Visitors who aren’t bringing narcotics into the country have no reason to fear the campaign, Duterte’s tourism minister Wanda Teo told a press briefing last month. Local media seem more concerned about proposals to change the country’s official tourism slogan and plans for staging next year’s Miss Universe beauty pageant.
At first glance, it may seem this confidence is well-placed. Tourist arrivals reached a record 560,872 in July, suggesting little drop-off in visits in the two months since Duterte was elected. Arrivals from South Korea and China, the Philippines’ two biggest markets, rose 20 percent and 23 percent respectively from a year earlier, while numbers from third-placed U.S. were up 15 percent.
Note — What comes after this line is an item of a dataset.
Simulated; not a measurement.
{"material": "Ia-3 Mg₃P₂(100) on I-42d AgGaSe₂(101)", "family": "junctions of semiconductors and insulators", "design": {"substrate": "AgGaSe2", "film": "Mg3P2", "fit": 1}, "method": "One abrupt interface between two stoichiometric slabs in vacuum, at 0 K, with the film strained to the substrate. Indices are on the axes of each space group's standard setting. Each crystal was relaxed beforehand in r²SCAN+rVV10 in VASP. The learned potential PET-MAD ranked its faces and endings, and with D3 chose the arrangement, and but for magnetic metals and some other magnets set the film's thinning and inner displacements and each slab's far face, which DFT holds as they are. r²SCAN+rVV10 in our DFT code (PAW, 480 eV, dipole correction) relaxed up to 6 Å on each side of the interface, and the same atoms of each slab alone, for up to three pairs of endings. The values are those of the pair with the highest work of separation less the cost of its two cuts, which is the potential's less what the bare slabs gain in DFT. Band edges are those of the unstrained bulk crystals in HSE06, plus any spin–orbit shift from r²SCAN in VASP, lined up by the atoms' potentials in each slab's middle, and followed to the interface along any field there.", "check_against_measurements": {"summary": "The valence offsets were compared with published measurements on 103 pairs, whatever face was measured, and the conduction offsets on 40, many of them derived from measured gaps. They were 0.91 and 0.93 eV off (root mean square). Half of the valence offsets were within 0.38 eV, but 19 missed by over 1 eV, and the worst by 3.9 eV. Sorted afterwards, those with a face that is said to be made neutral by a partly filled plane, or with a warning of a field, did no better than predicting no change, and those with a gap of over 6 eV were about 1.2 eV off. The work and the dipole are unchecked. About a fifth of the library was added after this comparison: most of its magnets, ordered alloys and semimetals, every crystal of over 24 atoms, and those with Pr, Nd or a noble gas.", "properties": {"valence offset": {"bar": "missed, with a mean error in a change of 0.92 eV, against a bar of 0.35 and 1.76 for predicting no change", "least_change_taken_as_resolved": "0.95 eV"}, "conduction offset": {"bar": "missed, with a mean error in a change of 0.70 eV, against a bar of 0.35 and 1.42 for predicting no change", "least_change_taken_as_resolved": "0.95 eV"}}}, "known_limit": "Our DFT code often warns that a k-mesh, which is shifted off Γ, lacks the crystal's symmetry. For 107 bulk crystals with that warning, the HSE06 gaps were within 0.1 eV of VASP's. Its effect on the slabs is untested.", "warnings": ["Only those faces of Mg₃P₂ that have small cells were tried, so it may have one of lower energy.", "Nothing tests how far the two crystals would react in time, or whether this interface could be grown. Other faces, endings or oxygen contents can give very different values."], "caution": "Some of these results are doubtful; see the notes after them.", "substrate": {"formula": "AgGaSe2", "space_group": "I-42d", "lattice_lengths_A": [5.982, 5.982, 10.955], "face": "(101)", "cells_in_the_ending": 1, "outer_planes_before_relaxing": "Se, Ga at 0.5 Å, Se at 1.2 Å, Ga at 1.8 Å", "on_the_relaxed_bare_face": "each element's outermost atom lies at a depth of 0.0 Å for Se, 1.1 Å for Ga and 3.0 Å for Ag", "hse06_gap_eV": 1.39, "r2scan_rvv10_gap_without_spin_orbit_coupling_eV": 0.83, "spin_orbit_coupling_included": true, "bare_ionisation_energy_eV": 5.99, "bare_electron_affinity_eV": 4.6}, "film": {"formula": "Mg3P2", "space_group": "Ia-3", "lattice_lengths_A": [11.969, 11.969, 11.969], "face": "(100)", "cells_in_the_ending": 1, "outer_planes_before_relaxing": "Mg, P₄ at 1.6 Å, Mg₇ at 2.8 Å (the cut goes through a plane of Mg₈, and leaves it partly filled, with Mg)", "on_the_relaxed_bare_face": "each element's outermost atom lies at a depth of 0.0 Å for Mg and 0.8 Å for P", "note": "The lattice lengths are the unstrained crystal's, and the bare levels the strained film's.", "hse06_gap_eV": 2.23, "r2scan_rvv10_gap_without_spin_orbit_coupling_eV": 1.91, "spin_orbit_coupling_included": false, "bare_ionisation_energy_eV": 5.75, "bare_electron_affinity_eV": 3.52}, "fit": "1 cell of Mg₃P₂(100) on 4 of AgGaSe₂(101), with [010] along [010], in 149.3 Å² and 320 atoms; the film is strained by +4.3% and −0.1% in the plane and −1.7% along its normal", "values": {"valence_offset_eV": -0.24, "conduction_offset_eV": 0.6, "work_of_separation_J_per_m2": 0.92, "shortest_distance_across_A": 2.24, "interface_dipole_eV": -0.48, "alignment": "straddling (type I), with the lower conduction edge in AgGaSe₂ and the higher valence edge in AgGaSe₂"}, "standard_errors": {"valence_offset_eV": 0.15, "conduction_offset_eV": 0.15, "interface_dipole_eV": 0.04, "shortest_distance_across_A": 0.01}, "definitions": {"valence_offset_eV": "The film's valence edge less the substrate's.", "conduction_offset_eV": "The film's conduction edge less the substrate's.", "work_of_separation_J_per_m2": "The energy to part the interface into two relaxed slabs, with the film still strained.", "shortest_distance_across_A": "The shortest distance between an atom of the substrate and one of the film.", "interface_dipole_eV": "How far joining raises the film's levels against the substrate's, from where a common vacuum level puts them.", "standard_errors": "Rough allowances for tied endings, a field in a slab, charge in r²SCAN's bands or a semimetal's gap on the k-mesh. They aren't statistical, and leave out the method's own error."}, "search": ["the learned potential PET-MAD, with D3's dispersion, relaxed 96 placings of 4 pairs of endings, and has a work of separation of 0.94 J/m² for this one", "AgGaSe₂ ends, before relaxing and in one cell of its face, in Se, Ga at 0.5 Å, Se at 1.2 Å, Ga at 1.8 Å", "Mg₃P₂ ends, before relaxing and in one cell of its face, in Mg, P₄ at 1.6 Å, Mg₇ at 2.8 Å (the cut goes through a plane of Mg₈, and leaves it partly filled, with Mg)"], "other_endings": ["in the same DFT with AgGaSe₂ ending in Ag, Se at 0.7 Å, Ag at 1.3 Å, Se at 2.1 Å, which ranks 0.01 J/m² behind: valence offset −0.53 eV, conduction offset +0.31 eV, dipole −0.57 eV and work of separation 0.91 J/m², with a bare ionisation energy of 5.78 eV for AgGaSe₂ and P–Se nearest across (its joined cell's furthest atom, of Ag, moved 2.06 Å; less sure, for a rearranged joined cell, a rearranged bare slab and the start of a reaction or of mixing)", "in the same DFT with Mg₃P₂ ending in Mg₂, P₄ at 1.6 Å, Mg₆ at 2.8 Å (the cut goes through a plane of Mg₈, and leaves it partly filled, with Mg₂), which ranks 0.12 J/m² behind: valence offset +0.22 eV, conduction offset +1.07 eV, dipole −1.20 eV and work of separation 0.77 J/m², with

Don’t count on that dynamic holding. Holidays are a lagging indicator, typically booked months in advance. Thai visitor arrivals actually increased year-on-year in February 2003, when former Prime Minister Thaksin Shinawatra began his own bloody war on drugs. It was only in May, the same month that Thaksin declared victory in the campaign, that arrivals hit rock bottom — driven in no small part by Asia’s SARS epidemic — falling 50 percent from a year earlier to their lowest level since at least 1997.
Holidaymakers’ tendency to shun regional bloodbaths shouldn’t come as a surprise, because tourist destinations are highly substitutable. In 1995, people wanting to experience coastal resorts, bustling cities and a glimpse of the historic cultures of the eastern Mediterranean spent about 50 percent more money in Egypt than in Turkey, according to World Bank data. Terrorist attacks reversed that pattern: By 2014, Turkey’s tourist receipts were 57 percent higher.
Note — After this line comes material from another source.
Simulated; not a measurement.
{"series": "exchange with a surface group, as the site's atoms change (reaction: Ge₂H₆(g) + Cl* → GeH₃* + GeH₃Cl(g); crystal: Si; face: (001)-2×1; cover of the other sites: Cl)", "what_changes": "the site's atoms", "about": "These values are gathered from the members' own records, and the series may have further members that aren't given here. A pair of members is compared in the methods that have both. The methods disagree on it if two put it in opposite orders, each by more than any stated margin, and it's otherwise too close to tell if one is within that margin. Signs are counted likewise. A percentage is null where the mean size is within the margin. Agreement between methods doesn't show that they're right.", "quantities": [{"quantity": "the barrier from the lowest earlier minimum on the surface to the saddle, in eV", "methods_and_checks": ["Plane-wave PAW DFT on slabs in the DFT code, with no zero-point terms. A learned potential proposed the structures, r²SCAN+rVV10 converged them, and any other method is a single point on those. This sort of step hasn't been checked against measurements. Where 19 of our saddles' energies from the gas were set against experiments, mostly for small molecules on silicon and metals, r²SCAN+rVV10 was off by 0.38 eV on average (76% of their mean size), and too low in 18. On the same structures the error was 0.30 eV (59%) in rev-vdW-DF2, 0.28 eV (56%) in RPBE. RPBE has no dispersion term, so can put a state that dispersion binds, as it does a large adsorbed molecule, far too high. The methods' agreement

Duterte’s government, and some local tourism operators, appear to hope that the anti-drug campaign will encourage tourists who fear criminality. Evidence suggests otherwise, because holidaymakers are highly sensitive to a country’s public image. A substantial increase in human rights violations deals an even bigger blow to tourism than terrorism or general violence, according to a 2004 paper by London School of Economics and Political Science professor Eric Neumayer, causing visitor numbers to fall 32 percent.
Workers sitting at their desks dreaming of dropping out of the rat race for a few weeks tend to let their thoughts drift to palm-fringed islands and white-sand beaches. They’d like to think of tropical fish darting between coral pinnacles on a snorkeling trip, rather than the specimens Duterte boasts will grow fat on the bodies of drug dealers dumped in Manila Bay.
Even setting aside the tragedy of those slain in Duterte’s anti-drugs campaign, it’s an own goal for the Philippines economy. Tourism receipts between January and July totaled 148.6 billion pesos ($3.1 billion), making the sector a bigger export earner than any merchandise product barring semiconductors.
The Philippines has long trailed Thailand, Malaysia, and Singapore in terms of tourist arrivals, despite a splendid endowment of natural wonders and the highest level of English fluency in East Asia. Now, it’s fighting outright relegation, with former fringe destinations such as Myanmar, Cambodia, and Laos threatening to overtake.
The one bit of good news for Duterte is that visitor arrivals tend to bounce back rapidly after government-sanctioned bloodletting ends, according to Neumayer’s study. The bad news, for both tourist operators and the victims of his crusade, is that he’s vowed to continue the campaign “until the last day of my term.” That isn’t until 2022.
Note: This column does not necessarily reflect the opinion of Bloomberg LP and its owners.